The latest Gartner numbers on PC sales released Thursday were truly atrocious as they showed that overall PC sales declined by just under 7% year-over-year, which Gartner says is “the worst decline in PC market history.” Gartner says this decline could be particularly acute in emerging markets where tablets and smartphones present much cheaper alternatives to full-blown personal computers. The Washington Post’s Timothy Lee takes a look at some of the devices on display at CES this week and finds that traditional PC OEMs are already preparing for a world where full PCs are relegated to niche products that are used in offices but not much anywhere else.
“Conventional PCs face a growing army of cheap, special-purpose rivals,” he says. “No single device is an adequate PC replacement all by itself. But together, the growing menagerie of devices is making PC ownership less and less necessary for ordinary consumers.”

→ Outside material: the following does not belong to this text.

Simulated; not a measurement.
{"formula": "Y11Ag4In9", "space_group": "Cmmm", "property": "orbital make-up of the electronic states", "method": {"name": "r²SCAN, with Löwdin's projections of the states", "program": "our DFT code", "known_error": "In our tests on 61 crystals, our DFT code and VASP agreed within 0.05 eV on a centre and 1 point on a share nine times in ten, but another choice of orbitals often changes a share by 10 to 60% of itself, and typically moves a centre by 0.1 eV, or by 0.3 for an early metal's d and 0.7 for a metal's p."}, "notes": ["Our DFT code projects the states on free atoms' orbitals, made orthogonal by Löwdin's method, and our own script averages over energy, so counts and shares are approximate.", "A shell's centre is the mean energy of the middle 80% of its filled states, over all its element's atoms, and its marks are the means around their 10% and 90% points. Its count includes its share of the bonds, so a formally empty shell has one too.", "Energies are from the Fermi level, and states are counted down to −12 eV, or −17 for Y 4d, In 5s and In 5p. A shell may have gaps between its marks, so its centre is a mean and needn't be a level. Weight in a distant band can pull a mark far out, and the centre too.", "Densities of states are of both spins, and are converged to about 5%, except beside narrow peaks and in dips. Those at the Fermi level are averaged over about 0.1 eV, so beside a steep edge they take in its tail.", "The rest of the states lies in shells that aren't named, such as most elements' outer s, or in no orbital, as between the atoms. Most metals' empty p shells aren't projected on, so their neighbours' counts and shares take in part of that weight.", "The d shell of Y is wide enough to take in part of the neighbours' states, so its weight in the filled states and at the Fermi level can be too high.", "These states are calculated without spin–orbit coupling, which would split In 5p."], "structure": {"cell": {"a": 14.682, "b": 22.111, "c": 3.742}, "sites": [["Y", "2a", 0, 0, 0], ["Y", "4g", 0.3, 0, 0], ["Y", "4i", 0, 0.1615, 0], ["Y", "4i", 0, 0.3672, 0], ["Y", "8p", 0.2384, 0.1734, 0], ["Ag", "8q", 0.1511, 0.4, 0.5], ["In", "2c", 0.5, 0, 0.5], ["In", "8q", 0.1061, 0.2624, 0.5], ["In", "8q", 0.1421, 0.0728, 0.5]], "relaxed_in": "r²SCAN", "starting_structure": "a calculated one from the Alexandria database"}, "values": {"filled_shells": {"Y 4d": {"electrons_per_atom": 2.1, "centre_eV": -2.01, "lower_mark_eV": -5.7, "upper_mark_eV": -0.2}, "Ag 4d": {"electrons_per_atom": 9.7, "centre_eV": -5.67, "lower_mark_eV": -6.1, "upper_mark_eV": -5.2}, "In 5s": {"electrons_per_atom": 1.2, "centre_eV": -5.84, "lower_mark_eV": -7.4, "upper_mark_eV": -3.0}, "In 5p": {"electrons_per_atom": 2.4, "centre_eV": -2.18, "lower_mark_eV": -5.3, "upper_mark_eV": -0.6}}, "states_at_the_fermi_level_per_eV_per_atom": 0.59, "mean_states_per_eV_per_atom_in_ranges_from_the_fermi_level": {"−1.5 to 0 eV": 0.58, "−0.3 to 0 eV": 0.61, "0 to 0.3 eV": 0.53, "0 to 1.5 eV": 0.72}, "shares_at_the_fermi_level_percent": {"Y 4d": 68, "In 5p": 20, "In 5s": 2, "Ag 4d": 2, "the rest": 9}, "states_at_the_fermi_level_per_eV_per_atom_of_its_element": {"Y 4d": 0.87, "Ag 4d": 0.062, "In 5s": 0.031, "In 5p": 0.31}}, "ground_state": {"method": "r²SCAN", "program": "our DFT code", "energy_above_hull_meV_per_atom": 7, "magnetic_order": "none"}, "notes_on_the_results": {"notes": ["Within 1.5 eV of the Fermi level the density of states, per eV and atom and averaged over about 0.1 eV, is highest (1.00) at the upper end of that range. Within 1.5 eV of the Fermi level it is lowest (0.48) at −0.65 eV."]}, "run_times": {"this_property": ["Our DFT code, r²SCAN single point with density of states (24 atoms, 90 k-points, 648-point k-mesh for the density of states): 88 s on 16 vCPUs (AMD EPYC)."]}}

Lee also thinks that Microsoft is also still having trouble coming to grips with why demand for Windows-based PCs has shrunk in favor of smartphones and tablets: In essence, it’s not just about the price but also about the simplicity. He thinks this is no more evident than in Microsoft’s latest ad campaign against Chromebooks. In fact, Lee thinks that Microsoft might be playing right into Google’s hands when it plays the “tools not toys” card that BlackBerry unsuccessfully tried to play against Apple.
“Microsoft is right: if you want to do serious spreadsheet wrangling, photo editing, or software development, a Chromebook probably won’t cut it,” he explains. “But most people have no interest in doing those things outside the office. If, like millions of people, you mostly want to check Facebook, read your email, and watch YouTube videos, then a Chromebook works just fine. And Chromebooks aren’t only cheaper, they also avoid many of the hassles and pitfalls — software updates, malware, baffling error messages — of Windows PCs. Most users don’t actually need all the features of a standard PC, and for them the extra complexity just means more headaches.”